Google fail: Mistranslation of legal terms leads to ‘major errors’


A recent report shows how Google’s translation tool repeatedly mistranslates sensitive content, leading to a major misunderstanding of legal terms.

Errors found in Google translate has contributed to a major misunderstanding of legal terms with conflicting meanings, according to recent research.

The study showed Google’s translation software turning an English sentence about a court “enjoining” violence, or banning it, into one in the Indian language of Kannada that implies the “court ordered violence.”

The word “enjoin” can refer to either promoting or restraining an action based on context. Mistranslations also occur with other contronyms, or words with contradictory meanings depending on context, such as “all over,” “eventual” and “garnish,” the report added.

Results of the research add to ever-growing criticism of automated translations generated by artificial intelligence software.

Previous studies also revealed how some programmes perpetuate historical gender biases, such as associating “doctor” with “he.”

The latest study, presented at the Africa-NLP Workshop, EACL 2021, also points out a common method used by companies to broaden the vocabulary of their translation software. This includes translating foreign text into English and then back into the foreign language to teach the software to associate similar ways of saying the same phrase, Reuters noted. 

The method known as back-translation, struggles with contronyms, said Vinay Prabhu, chief scientist at authentication startup UnifyID and one of the paper’s authors.

When the researchers translated a sentence about a court enjoining violence into 109 languages supported by Google’s software, most results erred. When spun back to English, 88 back translations said the court called for violence and only 10 properly said the court prohibited it. The remainder generated other issues, Reuters explained.

Read also: Google Maps to direct drivers to ‘eco-friendly’ routes

In December, researcher Abubakar Abid tweeted that he found another example of bias in back-translation through the Turkish language. Using Google’s translation software, short phrases with the word “enjoin” translated to “people” and “Muslims” ordering violence but the “government” and “CIA” outlawing it.

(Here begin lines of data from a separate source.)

{"compound": "monoclinic Ge4 P6 Sr3", "space_group": "P2_1/m", "method": "ML-r²SCAN", "shear elastic modulus [GPa]": 34.1}
{"compound": "a-Se0.48As0.26Bi0.23Sb0.03", "method": "ML-r2SCAN with HSE06's shift", "remark": "a learned potential made the glass; this method failed a lab check", "estimated optical band gap (Tauc) [eV]": 1.20}
{"compound": "LaN(100)/cubic GaN(110) interface", "method": "ML-r2SCAN+rVV10", "remark": "this method failed a lab check", "work of separation (WoS) [J/m^2]": 1.50}
{"compound": "Fe(110)/LaGaO3(120)", "method": "ML-r2SCAN+rVV10", "remark": "this method failed a lab check", "interfacial cleavage energy [J/m^2]": 1.86}
{"compound": "tetragonal Ca21 Fe4 La3 Zn4", "space_group": "I4/mmm", "method": "ML-r²SCAN", "enthalpy of formation [eV/atom]": 0.05}
{"compound": "(11-21) trigonal Cu3 Re2 Ta1 surface", "space_group": "P-3m1", "method": "ML-r2SCAN+rVV10", "E_surf [J/m^2]": 2.66}
{"compound": "triclinic As2 S3", "space_group": "P-1", "system": "oxygen replacing arsenic (O_As)", "method": "ML-HSE06", "remark": "further charges may be stable", "donor level (+/0) above Ev [eV]": 0.72}
{"compound": "AgAu2Ge2B3Zn6", "space_group": "I-42m", "method": "ML-r²SCAN", "enthalpy of formation [eV/atom]": 0.02}
{"compound": "Td-MoTe2/1L-BiOBr", "method": "ML-r2SCAN+rVV10 with HSE06 band edges", "remark": "this method failed a lab check", "Ec − EF at the interface [eV]": -0.11}
{"compound": "monoclinic Br1 K4 Np1 O10 S2", "space_group": "P2/c", "method": "ML-HSE06", "estimated bandgap [eV]": 3.64}
{"compound": "Ga2PoS4", "space_group": "I4/m", "system": "S on Po's site", "method": "ML-r2SCAN with HSE06 band edges", "remark": "further charges may be stable", "donor level (+/0) above Ev [eV]": 0.31}
{"compound": "Cu(Au) alloy at 650 K", "method": "ML-r²SCAN", "segregation free energy at grain boundaries (ΔF_seg) [eV]": -0.33}
{"compound": "monoclinic In5 Na5 Se12 Te8 Ti5", "space_group": "C2", "method": "ML-r²SCAN", "electronic dielectric constant": 7.60}
{"compound": "rhombohedral As1 Ba2 F1", "space_group": "R-3m", "method": "ML-r2SCAN+rVV10", "valence-band hole effective mass [m₀]": 2.92}
{"compound": "monoclinic Cr2 Te6 Tl3 U1", "space_group": "C2/m", "method": "ML-HSE06", "estimated bandgap [eV]": 0.00}
{"compound": "monoclinic As1 Ga1 Na1", "space_group": "C2/m", "method": "ML-r²SCAN", "electronic dielectric constant": 9.9}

Estimates, from a fitted model

ML-estimated atomic volume [Å³/atom]:
DyRhSeO6, 11.84
NaSbHO3F, 12.18
Lu0.95Er0.05Mn6Ge6, 14.61
NaNiHS2C2N4 (P2_1/c), 15.60
ErIr4Cr2Si6, 14.29
SmGa2Rh2 (I4/mmm), 17.85
LaPSc, 24.4
K7O, 58.1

# Approximate values from a learned model for known or invented materials

We ran ML-DFT (PBEsol) on SrGa₄PuN₆ (Cm) (remark: without LO-TO splitting) and found that its highest phonon wavenumber at q = 0 (without LO–TO splitting) is 725 cm-1.
We ran ML-r2SCAN meta-GGA on Ge₄OF₆ (P2₁2₁2₁) (remark: without LO-TO splitting) and found that its highest phonon wavenumber at q = 0 (without LO–TO splitting) is 703 cm-1.
We ran ML-r2SCAN meta-GGA on Sr₇In₂Se₆F₈ (C2/m) (remark: without LO-TO splitting) and found that its highest phonon wavenumber at q = 0 (without LO–TO splitting) is 345 cm-1.
We ran ML-r2SCAN meta-GGA on KBr (Fm3̄m) (remark: without LO-TO splitting) and found that its highest phonon wavenumber at q = 0 (without LO–TO splitting) is 120 cm-1.
When AsO₂ (C2/c) is calculated with ML-r2SCAN meta-GGA (remark: without LO-TO splitting), the highest phonon wavenumber at q = 0 (without LO–TO splitting) is 930 cm-1.
When W4N5 (I4/m) is calculated with ML-r2SCAN meta-GGA (remark: without LO-TO splitting), the highest phonon wavenumber at q = 0 (without LO–TO splitting) is 719 cm-1.
When ordered Ba₀.₁₂₅Sr₀.₈₇₅Ta₄O₁₁ (P312) is calculated with ML-r2SCAN meta-GGA (remark: without LO-TO splitting), the highest phonon wavenumber at q = 0 (without LO–TO splitting) is 931 cm-1.
We ran ML-r2SCAN+U on Zn₂Ga₃CrO₈ (R3̄m) (remark: without LO-TO splitting) and found that its highest phonon wavenumber at q = 0 (without LO–TO splitting) is 696 cm-1.
When MnGaNbO5 (P-1) is calculated with ML-r2SCAN+U (remark: without LO-TO splitting), the highest phonon wavenumber at q = 0 (without LO–TO splitting) is 872 cm-1.
We ran ML-r2SCAN+U on V₂Zn₂Cu₄NiO₉ (Pmmn) (remark: without LO-TO splitting) and found that its highest phonon wavenumber at q = 0 (without LO–TO splitting) is 749 cm-1.
We ran ML-r2SCAN+rVV10 on Rb₄In₂S₅ (R3m) (remark: without LO-TO splitting) and found that its highest phonon wavenumber at q = 0 (without LO–TO splitting) is 358 cm-1.
When La₃ScAl₂O₉ (P3̄c1) is calculated with ML-r2SCAN meta-GGA (remark: without LO-TO splitting), the highest phonon wavenumber at q = 0 (without LO–TO splitting) is 772 cm-1.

The mistranslation could lead to severe consequences as many businesses depend on AI to generate or translate legal texts.

Another example provided in the paper is a news headline about nonlethal domestic violence. It shows that AI  translated “hit” into “killed” – a correct synonym in some contexts but could also be a problematic association.

In its support material, Google warns it may not have the best solution “for specialised translation in your own fields.”

Its translation tool is “still just a complement to specialised professional translation” and that it is “continually researching improvements, from better handling ambiguous language, to mitigating bias, to making large quality gains for under-resourced languages,” Reuters reported on Monday, citing Google.